Scan the lines below for the string "modulus" and copy every one that has it.

*** Recorded information ***

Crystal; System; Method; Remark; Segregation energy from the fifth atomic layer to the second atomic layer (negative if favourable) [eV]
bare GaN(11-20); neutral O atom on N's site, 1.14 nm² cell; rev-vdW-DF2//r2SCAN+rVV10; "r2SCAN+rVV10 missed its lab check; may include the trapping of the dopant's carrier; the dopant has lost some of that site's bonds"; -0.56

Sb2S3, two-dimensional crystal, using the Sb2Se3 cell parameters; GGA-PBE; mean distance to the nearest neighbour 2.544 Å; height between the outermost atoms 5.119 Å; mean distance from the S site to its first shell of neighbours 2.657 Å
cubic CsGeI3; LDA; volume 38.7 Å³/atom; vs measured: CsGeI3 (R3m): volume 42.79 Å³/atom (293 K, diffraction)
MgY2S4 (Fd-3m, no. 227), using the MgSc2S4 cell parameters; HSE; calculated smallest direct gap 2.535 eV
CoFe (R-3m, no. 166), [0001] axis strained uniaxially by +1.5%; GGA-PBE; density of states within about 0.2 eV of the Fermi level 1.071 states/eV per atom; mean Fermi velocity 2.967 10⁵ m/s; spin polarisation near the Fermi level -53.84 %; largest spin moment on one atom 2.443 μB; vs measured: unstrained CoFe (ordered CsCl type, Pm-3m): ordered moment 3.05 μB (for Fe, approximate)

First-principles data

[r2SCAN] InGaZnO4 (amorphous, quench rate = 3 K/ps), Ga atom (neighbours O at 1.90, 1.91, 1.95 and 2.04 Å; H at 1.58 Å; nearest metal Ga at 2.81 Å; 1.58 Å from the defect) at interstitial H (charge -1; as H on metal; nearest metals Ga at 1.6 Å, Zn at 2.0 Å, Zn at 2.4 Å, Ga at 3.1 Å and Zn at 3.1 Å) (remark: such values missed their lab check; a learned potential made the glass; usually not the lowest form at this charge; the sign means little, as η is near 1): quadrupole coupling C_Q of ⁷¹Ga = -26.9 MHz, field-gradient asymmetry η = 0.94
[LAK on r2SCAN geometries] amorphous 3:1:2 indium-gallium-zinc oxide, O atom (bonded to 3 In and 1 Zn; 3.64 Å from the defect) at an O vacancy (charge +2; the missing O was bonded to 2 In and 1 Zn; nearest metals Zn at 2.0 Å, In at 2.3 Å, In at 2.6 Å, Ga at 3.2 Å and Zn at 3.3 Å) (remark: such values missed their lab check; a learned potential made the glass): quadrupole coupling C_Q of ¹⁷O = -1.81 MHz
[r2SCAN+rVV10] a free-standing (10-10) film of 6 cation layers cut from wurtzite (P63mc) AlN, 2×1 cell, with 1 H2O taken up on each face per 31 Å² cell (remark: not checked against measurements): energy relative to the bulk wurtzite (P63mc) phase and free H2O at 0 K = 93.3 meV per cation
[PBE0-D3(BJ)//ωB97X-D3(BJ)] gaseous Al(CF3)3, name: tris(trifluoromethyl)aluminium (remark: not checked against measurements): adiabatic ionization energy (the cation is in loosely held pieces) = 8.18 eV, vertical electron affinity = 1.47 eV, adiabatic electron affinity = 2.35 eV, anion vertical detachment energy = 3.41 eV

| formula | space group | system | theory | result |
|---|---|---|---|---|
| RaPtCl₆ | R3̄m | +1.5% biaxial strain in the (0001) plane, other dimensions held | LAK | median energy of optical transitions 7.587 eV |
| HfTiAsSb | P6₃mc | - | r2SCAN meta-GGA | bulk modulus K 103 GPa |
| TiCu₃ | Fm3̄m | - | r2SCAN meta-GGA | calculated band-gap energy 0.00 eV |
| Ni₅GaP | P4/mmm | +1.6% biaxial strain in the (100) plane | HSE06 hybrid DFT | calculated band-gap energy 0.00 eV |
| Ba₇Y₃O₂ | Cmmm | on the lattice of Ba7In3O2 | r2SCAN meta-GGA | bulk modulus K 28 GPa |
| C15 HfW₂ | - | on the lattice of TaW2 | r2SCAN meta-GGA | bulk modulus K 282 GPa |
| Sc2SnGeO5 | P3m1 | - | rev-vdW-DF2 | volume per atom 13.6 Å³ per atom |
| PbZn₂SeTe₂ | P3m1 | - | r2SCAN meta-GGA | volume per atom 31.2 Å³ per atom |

*** End of Recorded information ***

Output of the exercise –
| HfTiAsSb | P6₃mc | - | r2SCAN meta-GGA | bulk modulus K 103 GPa |
| Ba₇Y₃O₂ | Cmmm | on the lattice of Ba7In3O2 | r2SCAN meta-GGA | bulk modulus K 28 GPa |
| C15 HfW₂ | - | on the lattice of TaW2 | r2SCAN meta-GGA | bulk modulus K 282 GPa |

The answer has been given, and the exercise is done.